Chase had record notice of the Jackson mortgage. Cambridge assigned its mortgage to
Flagstar Bank, which then assigned it to Chase in March 2002. Flagstar Bank assigned the
Cambridge mortgage after the Jackson mortgage had been recorded in 2001. Thus, the recording
of the Jackson Mortgage prior to Flagstar Bank’s assignment served as notice to Chase of the
Jackson mortgage. MCL 565.25(4); Piech, supra at 538. Chase was assigned the Cambridge
mortgage with record notice of the Jackson mortgage, and therefore Chase took the Cambridge
mortgage subject to Jackson’s mortgage. MCL 565.29. Accordingly, the trial court erred in
granting Chase’s, and denying Jackson’s, motion for summary disposition.
IV.
Jackson’s mortgage was recorded before the Cambridge mortgage was recorded. Flagstar
Bank took its assignment of the Cambridge mortgage with record notice of the Jackson
mortgage.

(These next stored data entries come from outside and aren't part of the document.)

Simulation summary

## Si-I, carbon-vacancy complex (C<sub>Si</sub>–V<sub>Si</sub>), charge -1, spin 1/2, about Cs symmetry, nucleus: Si with 3 Si at 2.37 to 2.49 Å, 3.66 Å from the atom with the most spin, mean of 2 alike
HSE06 results
remark: the isotropic part lacks core polarization
²⁹Si A-tensor principal component of least magnitude: -29.0 MHz
²⁹Si hyperfine parameter A<sub>2</sub> (principal values ordered by magnitude): -30.6 MHz
largest-magnitude principal value of the ²⁹Si hyperfine tensor: -35.8 MHz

Simulation summary

magnesium metatitanate (space group P4mm) by PBEsol -> mean atomic volume 12.2 Å³ per atom; vs expt.: MgTiO3 (R-3): volume = 10.25 Å³/atom (diffraction)
ZrPt4S7Se3 (space group P3m1) by HSE06 (remark: doubtful: the smearing may have much effect on the result) -> theoretical direct gap E_g,dir 1.162 eV
cadmium dolomite (MgCdC2O6) by B1WC -> theoretical E_g 5.33 eV
Ni3AuSn2Sb (space group Cm), +1% biaxial strain in the (001) plane by PBEsol -> theoretical E_g 0.00 eV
| formula | space group | case | method | specific surface energy [J m⁻²] |
|---|---|---|---|---|
| Yb₅Si₃ | No. 193 | (101̄1) facet, 4.8 Å film | PET-OMat-S (machine-learned potential) | 1.23 |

{"compound": "LaPtAs", "space_group": "P63/mmc", "system": "Al-for-Pt substitution, 1/8 substitution", "method": "HISS", "density of states within about 0.4 eV of the Fermi level [states/eV per atom]": 0.357}
{"compound": "PdHg", "space_group": "P213", "system": "(001) surface plane, slab thickness = 7.8 Å", "method": "HSEsol+SOC", "calculated band gap [eV]": 0.0}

{"formula": "amorphous Si3N4 with 4.3 NH2 and 4.3 NH per nm²", "case": "reaction N-H* + Mo(MeCp)(CO)2(NO) → N-Mo(CO)2(NO)* + MeCpH (Mo(MeCp)(CO)2(NO) = dicarbonyl(methylcyclopentadienyl)(nitrosyl)molybdenum) at a full inhibitor layer of acetylacetone (enol) (bound by Hacac + NH2* → C5H7O2* + NH3; 3.4 per nm²), less one molecule per cell,, 1.16 nm² cell, gas at 10 Pa", "xc": "transition-state theory on optB88-vdW//r2SCAN+rVV10", "remark": "not checked against measurements; an unconfirmed saddle; its edge-sharing tetrahedra may be unusually reactive; one patch of a glass that a learned potential made; the slab has a lower form; with estimated vibrations", "log10 of the rate constant of the reaction from the adsorbed state in s⁻¹ (250 °C)": -11.3}
{"formula": "a-SiO₂ with a surface OH coverage of 4.1 per nm²", "case": "reaction MoOF4 → MoOF3* + F* (opening one of the surface's Si-O bonds), 1.45 nm² cell, gas at 10 Pa", "xc": "transition-state theory on optB88-vdW//r2SCAN+rVV10", "remark": "r2SCAN+rVV10 missed its lab check on sticking probabilities; one patch of a glass that a learned potential made; the slab has a lower form; with estimated vibrations", "log10 of the rate constant of the reaction from the adsorbed state in s⁻¹ (250 °C)": 5.9}
{"formula": "a-HfO₂ with a surface OH coverage of 6.7 per nm²", "case": "reaction O-H* + Hf(MeCp)2Me(OMe) → O-Hf(MeCp)2Me* + MeOH (Hf(MeCp)2Me(OMe) = methoxo(methyl)bis(methylcyclopentadienyl)hafnium) at a full inhibitor layer of trimethoxy(propyl)silane (bound by Si(nPr)(OMe)3 + H* → SiC5H13O2* + CH4O; 2.5 per nm²), 1.19 nm² cell, gas at 10 Pa", "xc": "transition-state theory on rev-vdW-DF2//r2SCAN+rVV10", "remark": "not checked against measurements; a structure isn't fully relaxed; from a constrained structure, not a true saddle; one patch of a glass that a learned potential made; with estimated vibrations", "log10 of the rate constant of the reaction from the adsorbed state in s⁻¹ (250 °C)": -36.3}
{"formula": "amorphous Al2O3 with 7.2 OH per nm²", "case": "reaction [C6H5N]H* + AlMe2(OiPr) → [C6H5N]AlMe(OiPr)* + CH4 (AlMe2(OiPr) = isopropoxodimethylaluminium) at a full inhibitor layer of aniline (bound by aniline + OH* → C6H6N* + H2O; 4.5 per nm²), less one molecule per cell,, 1.11 nm² cell, gas at 10 Pa", "xc": "transition-state theory on ωB97M-V//r2SCAN+rVV10", "remark": "not checked against measurements; one patch of a glass that a learned potential made; the slab has a lower form; with estimated vibrations", "log10 of the rate constant of the reaction from the adsorbed state in s⁻¹ (250 °C)": 1.7}
{"formula": "clean ruthenium (0001) surface", "case": "reaction Hf(NMe2)4 → Hf(NMe2)3* + NMe2* (Hf(NMe2)4 = tetrakis(dimethylamido)hafnium) at a full inhibitor layer of butanethiol (bound by BuSH → C4H9S* + ½ H2; 5.7 per nm²), less one molecule per cell,, 1.57 nm² cell, gas at 10 Pa", "xc": "transition-state theory on optB88-vdW//r2SCAN+rVV10", "remark": "not checked against measurements; from a constrained structure, not a true saddle; with estimated vibrations", "log10 of the rate constant of the reaction from the adsorbed state in s⁻¹ (250 °C)": -39.2}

Simulation summary

(010)-oriented SrCa4O5 surface in C2/m, 6.8 Å thick by DFT (r2SCAN) → IP 3.67 eV
BaNiGe in Pnma by vdW-DF2 → theoretical bandgap energy 0.00 eV
MgRh2PdB in P2/m, Li at the Pd position, site fraction 1/6 by hybrid DFT (HSE06) → D(E) averaged from about 0.4 eV below to about 0.4 eV above E_F 0.523 states/eV per atom
Co2PtNi4 in Imm2, (010) surface, 7.0 Å film by DFT (r2SCAN) → net spin moment 1.03 Bohr magnetons per atom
First-principles data

| crystal | space group | case | functional | remark | result | measured |
|---|---|---|---|---|---|---|
| rhombohedral LiMoP2 | R-3m | - | r2SCAN+rVV10 | - | calculated least direct gap 0.82 eV | - |
| RbTaCl6 | F-43m | temperature: 600, doping: 21 | r2SCAN | - | conductivity mass with 10²¹ electrons per cm³ at 600 K 3.85 mₑ; complexity factor with 10²¹ electrons per cm³ at 600 K 1.1; peak power factor with electrons at 600 K for 10 fs along the best axis 24.4 μW/(cm K²); conductivity mass with 10²¹ holes per cm³ at 600 K 2.75 mₑ; complexity factor with 10²¹ holes per cm³ at 600 K 2.2; peak power factor with holes at 600 K for 10 fs along the best axis 39.2 μW/(cm K²) | - |
| GeH2 | Cmcm | - | r2SCAN+rVV10 | - | net magnetic moment 0.0 μB/atom | - |
| hexagonal PbTe | P63/mmc | - | HSE06 | - | calculated band gap 0.8 eV | PbTe (rock salt, Fm-3m): band gap 0.19 eV (4 K, earlier experiment) |
| monoclinic CsLiHf2S5 | Cm | - | r2SCAN+rVV10 | without LO-TO splitting | highest zone-center phonon frequency 416 cm-1 | - |
| orthorhombic K2TiTe2Se | Cmc21 | - | r2SCAN+rVV10, at 0 K, by one route | - | spontaneous polarisation 9.0 μC/cm² | - |
| tetragonal Zr2Os | I4/mcm | - | PBEsol with the coupling to phonons | - | Sommerfeld coefficient γ 8.75 mJ/(mol K²) | - |
| rhombohedral LuAlF6 | R-3 | - | r2SCAN | without LO-TO splitting | highest zone-center phonon frequency 652 cm-1 | - |
| HfSeS | R3m | - | derived from a calculation of effective masses (r2SCAN on HSE06+D3's structure, without spin-orbit coupling) | - | mean hole mass within the layers in r2SCAN 0.33 mₑ | - |
| BaSn(BO3)2 | R-3 | - | r2SCAN | - | volume 13 Å³/atom | - |
| cubic PaNi2 | Fd-3m | - | PBEsol, Reuss's bound at 300 K | - | Reuss bulk modulus at 300 K by PBEsol 171.3 GPa | - |
| trigonal PbF2 | P-3m1 | start: r²SCAN | G₀W₀@r2SCAN | - | least direct gap by G0W0 from r2SCAN 5.37 eV; excess of the least direct gap over the band gap by G0W0 from r2SCAN 0.97 eV | PbF2 (cubic, Fm-3m): band gap 5.0 eV |
| AlBr3 | P21/c | - | r2SCAN+rVV10 | - | density 3.45 g/cm³; energy above competing phases 23 meV/atom; cohesive energy 3.26 eV/atom | density 3.2 g/cm³ (given as relative density), cohesive energy 2.95 eV per atom (heats of formation) |
| ErZnGa | P63mc | - | r2SCAN | - | density 8.68 g/cm³; energy above competing phases -64 meV/atom; states at Fermi level 0.12 per eV per atom | - |
| KBS3 | Cc | - | r2SCAN | - | volume 22 Å³/atom | - |
| ScTeI | Pmmn | - | an optimally tuned hybrid (PBE-based) | - | tuned share of exact exchange at short range 29.6 %; spread of the Wannier function that it's tuned on 3.21 Å² | - |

Computed values

Task: estimate the HSE06 result for MgYAuGa (F-43m) (under uniaxial strain of -1% in the [110] direction).
Answer: atomic volume 20.4 Å³ per atom

Q: What does EAM (force field) give for L12 Pt3Ag (under uniaxial strain of -0.8% in the [001] direction)?
A: The atomic volume is 15.0 Å³ per atom.
In experiments on unstrained Pt3Ag (Pm-3m), the volume is 14.83 Å³/atom (diffraction).

Q: What does MACE-MPA-0 (machine-learned potential) give for SrAgSi3 (I4mm)?
A: The atomic volume is 19.9 Å³ per atom.

Q: What does r2SCAN give for CaMgZn2Al (I-4m2) (under biaxial strain of -1.5% in the (001) plane)?
A: The atomic volume is 20.3 Å³ per atom.

Q: What does PBEsol give for Si2GeSn (P3m1) (under biaxial strain of -3% in the (10-10) plane)?
A: The atomic volume is 22.9 Å³ per atom.

Task: estimate the HSE06+D3(BJ) result for 1T-ZrTe2 (P-3m1) (+1.5% uniaxial strain along [1-100]).
Answer: atomic volume 28.0 Å³ per atom

Q: What does HSE06 give for Ga6Si5 (R-3c)?
A: The atomic volume is 19.0 Å³ per atom.

Q: What does OFR2 give for CsRb3Tl2Ag2Te4 (Pm)?
A: The atomic volume is 37.4 Å³ per atom.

Calculated properties

formula  case  method  remark  E_vac − E_VBM [eV]
Sb2Se2Te  sheet, +3% biaxial strain in its plane  HSE06@PBE  doubtful  5.45
BiAsSeTe2  free-standing 2D crystal  PBE0@PBE  -  5.60
MoSe2 (molybdenum selenide)  free-standing 2D crystal, using the NbSe2 cell parameters  PBEsol  -  5.40
Ga4TeSSe2  free-standing 2D crystal  r2SCAN  doubtful  5.79
MoO3 (molybdenum oxide)  free-standing 2D crystal, +0.5% in-plane uniaxial strain perpendicular to the shortest lattice vector  PBE  -  8.53
Nb2MoS6 (niobium molybdenum sulfide)  free-standing 2D crystal  PBEsol  -  5.98
Al2TeSe  free-standing 2D crystal  r2SCAN  doubtful  5.59
GeSSe  sheet  r2SCAN  doubtful  6.09
HfSO4  free-standing 2D crystal  HSE06@PBE  doubtful: the step to a band edge, which was taken from another method's bands, may not hold here  4.93
AgP2BiSe6  free-standing 2D crystal, in-plane strain: -3%, biaxial  PW91  doubtful  5.64
BaIn2Te4 (barium indium telluride)  free-standing 2D crystal  r2SCAN  -  5.98
SnO2 (tin oxide)  free-standing 2D crystal, εyy = +2%, other strain components zero, y in-plane and ⊥ shortest lattice vector  PBEsol  -  8.30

Computed values

orthorhombic HfPd₄Zn₃ (Pmma, no. 51) by r²SCAN → bare plasma frequency ωpl 3.93 eV, root-mean-square Fermi velocity 5.68 ×10⁵ m/s, bulk resistivity × electron mean free path 19.5 ×10⁻¹⁶ Ω m², lowest plasma frequency ωp 2.58 eV, highest plasma frequency ωp in any direction 4.48 eV, product of bulk resistivity and mean free path (ρ0λ) along the optimal axis 15.5 ×10⁻¹⁶ Ω m²
monoclinic BaAsN (C2/m, no. 12) by r2SCAN+rVV10 → bare plasma frequency ωpl 3.18 eV, root-mean-square Fermi velocity 4.49 ×10⁵ m/s, bulk resistivity × electron mean free path 26.6 ×10⁻¹⁶ Ω m², lowest plasma frequency ωp 1.14 eV, highest plasma frequency ωp in any direction 3.95 eV, product of bulk resistivity and mean free path (ρ0λ) along the optimal axis 17.4 ×10⁻¹⁶ Ω m²
tetragonal CoGe₄ (I4/mmm, no. 139) by r²SCAN → bare plasma frequency ωpl 5.17 eV, root-mean-square Fermi velocity 6.90 ×10⁵ m/s, bulk resistivity × electron mean free path 13.5 ×10⁻¹⁶ Ω m², lowest plasma frequency ωp 4.32 eV, highest plasma frequency ωp in any direction 5.55 eV, product of bulk resistivity and mean free path (ρ0λ) along the optimal axis 12.7 ×10⁻¹⁶ Ω m²
tetragonal Sc₃S₄ (I4/mmm, no. 139) by r²SCAN → bare plasma frequency ωpl 3.65 eV, root-mean-square Fermi velocity 6.17 ×10⁵ m/s, bulk resistivity × electron mean free path 23.1 ×10⁻¹⁶ Ω m², lowest plasma frequency ωp 3.14 eV, highest plasma frequency ωp in any direction 3.88 eV, product of bulk resistivity and mean free path (ρ0λ) along the optimal axis 21.3 ×10⁻¹⁶ Ω m²
orthorhombic TiNi₂Cu₂ (Immm, no. 71) by r²SCAN → bare plasma frequency ωpl 4.21 eV, root-mean-square Fermi velocity 3.69 ×10⁵ m/s, bulk resistivity × electron mean free path 11.5 ×10⁻¹⁶ Ω m², lowest plasma frequency ωp 3.68 eV, highest plasma frequency ωp in any direction 4.58 eV, product of bulk resistivity and mean free path (ρ0λ) along the optimal axis 11.0 ×10⁻¹⁶ Ω m²
orthorhombic La₂Pd₃Si (Fmmm, no. 69) by r²SCAN → bare plasma frequency ωpl 2.59 eV, root-mean-square Fermi velocity 3.06 ×10⁵ m/s, bulk resistivity × electron mean free path 25.7 ×10⁻¹⁶ Ω m², lowest plasma frequency ωp 1.90 eV, highest plasma frequency ωp in any direction 3.01 eV, product of bulk resistivity and mean free path (ρ0λ) along the optimal axis 20.9 ×10⁻¹⁶ Ω m²
tetragonal La₄Cu (I4/m, no. 87) by r²SCAN → bare plasma frequency ωpl 3.03 eV, root-mean-square Fermi velocity 3.39 ×10⁵ m/s, bulk resistivity × electron mean free path 19.3 ×10⁻¹⁶ Ω m², lowest plasma frequency ωp 3.00 eV, highest plasma frequency ωp in any direction 3.08 eV, product of bulk resistivity and mean free path (ρ0λ) along the optimal axis 18.7 ×10⁻¹⁶ Ω m²
tetragonal LaRu₂Al₂B (P4/mmm, no. 123) by r²SCAN → bare plasma frequency ωpl 3.08 eV, root-mean-square Fermi velocity 4.40 ×10⁵ m/s, bulk resistivity × electron mean free path 24.1 ×10⁻¹⁶ Ω m², lowest plasma frequency ωp 2.77 eV, highest plasma frequency ωp in any direction 3.63 eV, product of bulk resistivity and mean free path (ρ0λ) along the optimal axis 19.4 ×10⁻¹⁶ Ω m²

Calculated properties

Ga6InN2As5 in Cm by PET-OMat-S (machine-learned potential) -> K$_{0}$ 71 GPa
NaCd2GaO4 in I-42m by DFT (PBEsol) -> K$_{0}$ 82 GPa
tetragonal Mg$_{2}$CuAlTe$_{4}$ in I$\bar{4}$2m by PET-OMat-S (machine-learned potential) -> K$_{0}$ 41 GPa
cubic PuMg$_{2}$ in Fd$\bar{3}$m by DFT (PBEsol) -> K$_{0}$ 38 GPa
rhombohedral NiPbH$_{6}$ in R$\bar{3}$m by optB88-vdW -> K$_{0}$ 46 GPa
Pb4GeSe3Te2 in R-3m by PET-OMat-S (machine-learned potential) -> K$_{0}$ 43 GPa
TiAg2Al in P4/mmm by hybrid DFT (HSE06) -> K$_{0}$ 105 GPa
trigonal KZnInCl$_{6}$ in P312 by DFT (PBEsol) -> K$_{0}$ 20 GPa
cubic CrRu$_{3}$ in Pm$\bar{3}$m, in the CrCo$_{3}$ lattice by DFT (r2SCAN) -> K$_{0}$ 894 GPa
rhombohedral SrTl$_{2}$As$_{2}$ in R$\bar{3}$m by SevenNet-l3i5 (machine-learned potential) -> K$_{0}$ 27 GPa
trigonal AgScSe$_{2}$ in P3m1 by DFT (PBEsol) -> K$_{0}$ 68 GPa
trigonal KIrS$_{2}$ in P$\bar{3}$m1 by DFT (r2SCAN) -> K$_{0}$ 79 GPa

Although the Cambridge mortgage paid-off the original Greenpointe mortgage, the
Cambridge mortgage is not equitably subrogated to the priority status of the Greenpointe
mortgage. The Jackson mortgage has priority over the Cambridge mortgage, and the trial court
therefore erred in granting Chase’s, and denying Jackson’s, motion for summary disposition.
We REVERSE the trial court’s order and REMAND for entry of summary disposition in
Jackson’s favor under MCR 2.116(C)(10). We do not retain jurisdiction.